Not too far away from the parliament building in Moscow, that same day, a large crowd had formed at Lubyanka Square at the headquarters of the KGB. With the help of a crane, these Muscovites pulled down a large statue of Felix Dzerzhinsky, the founder of the Soviet secret police that stood near the entrance to the KGB building. In a small park across from the KGB headquarters, in a corner of which rests a small monument to the victims of the Soviet prison and labor camps, an anti-communist rally was held. A young man in an old Czarist Russian military uniform burned a Soviet flag as the crowd cheered him on.
The 75e-year nightmare of communist tyranny and terror was coming to an end. The people of Russia were hoping for freedom, and they were basking in the imagined joy of it.
Freedom's Hope and Post-Communist Reality
The demise of the Communist Party and the Soviet system was one of the momentous events in modern history. That it came about with a relatively small amount of bloodshed during those 72 hours of the hard-line coup attempt was nothing short of miraculous – only a handful of people lost their lives.

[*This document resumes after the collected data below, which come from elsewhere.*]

Computed values

## Sc6OsTe2 (P-62m), bromine dopant on a tellurium site (Br_Te), 1 out of 6
DFT-r2SCAN results
cell parameter a: 7.715 Å
lattice parameter c: 3.863 Å
average nearest-neighbor distance at the 9-coordinate dopant site: 3.104 Å
ΔV_atom/V_atom: -0.422 %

DFT results

tetragonal Co4NiRuTi4 (P4/mmm) was studied in r2SCAN meta-GGA, where its near-Fermi-level density of states (DOS, window half-width ≈ 0.2 eV) equals 0.884 states/eV per atom.
Within DFT (PBEsol), cubic Mo3Ti (Fm-3m) (biaxial ε∥ = +3%, (111) plane) is found to have a near-Fermi-level density of states (DOS, window half-width ≈ 0.2 eV) of 0.804 states/eV per atom, a mean carrier speed at the Fermi energy of 5.516 10⁵ m/s, a strain energy per atom of 24.08 meV atom⁻¹ and a mean in-plane normal stress in the tension-positive convention of 8.874 GPa.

Computed values

Within rev-vdW-DF2 on r2SCAN+rVV10 geometries, one Ar atom on free-standing graphene with a six-atom hole (one ring) (at the equilibrium physisorption geometry) is found to have a size of the largest atomic moment that opposes the main one (in its PAW sphere) of 0.52 μB and a size of the largest atomic moment (in its PAW sphere) of 0.52 μB.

DFT results

PuSb (space group P6_3/mmc) by HSE06 (remark: doubtful: it includes the strain energy of another functional's geometry) -> ΔE relative to Pm-3m -63.19 meV per atom
CoPtRu2Al4 (space group P4mm) by SevenNet-0 (machine-learned potential) -> volume 13 Å³ per atom
Mg3BN3 (space group P4/mmm), biaxially strained by +2% in the (001) plane, cell otherwise fixed by MACE-MPA-0 (machine-learned potential) -> strain energy per atom 5.877 meV per atom, average of the two in-plane principal stresses (tension taken as positive) 4.208 GPa
Nb4W3Mo2 (space group P-3m1) by PBEsol -> volume 16 Å³ per atom
NaInMoF6 (space group P312) by PBEsol -> ρ 3.666 g/cm3, mean nearest-neighbor separation 2.083 Å, unit cell dimension a 5.797 Å, c-axis lattice parameter 5.412 Å, average distance from the Mo site to its 6 nearest neighbors 1.962 Å
HfPd3Si4 (space group Pm) by SOGGA -> electronic density of states near the Fermi level (within about 0.2 eV) 0.338 states/eV per atom
TiMoTaC3 (space group C2/m) by TPSS -> reflectivity R(λ = 589 nm) 40.72 %, index of refraction at 589 nm 2.772, absorption index k at 589 nm 2.116, index of refraction at 193 nm 1.881, absorption index k at 193 nm 2.400
MnFe11Ag4Pd2Ni2 (space group I4mm) by PET-OMat-S (machine-learned potential) -> volume 13 Å³ per atom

The last 20 years have not turned out the way many of the friends of freedom in Russia had hoped. Indeed, post-communist Russia saw a contradictory, poorly organized, and corrupted privatization of Soviet industry, plus a high and damaging inflation in 1992-1994, a severe financial crisis in 1998, a return to authoritarian political rule following Vladimir Putin's rise to power in 1999, two bloody and destructive wars in the attempted breakaway region of Chechnya, widespread and pervasive corruption at all levels of government, state controlled and manipulated markets, investment, and commerce, assassinations and imprisonments of political opponents of the regime, and significant nostalgia among too many in the country for "great power" status and the "firm hand" of the infamous Stalinist era.
Nonetheless, for those of us who were fortunate enough to be in Moscow in August 1991, it remains in our minds as an unforgettable historical moment when the first and longest-lived of the 20th Century's totalitarian states was brought to the doorstep of its end.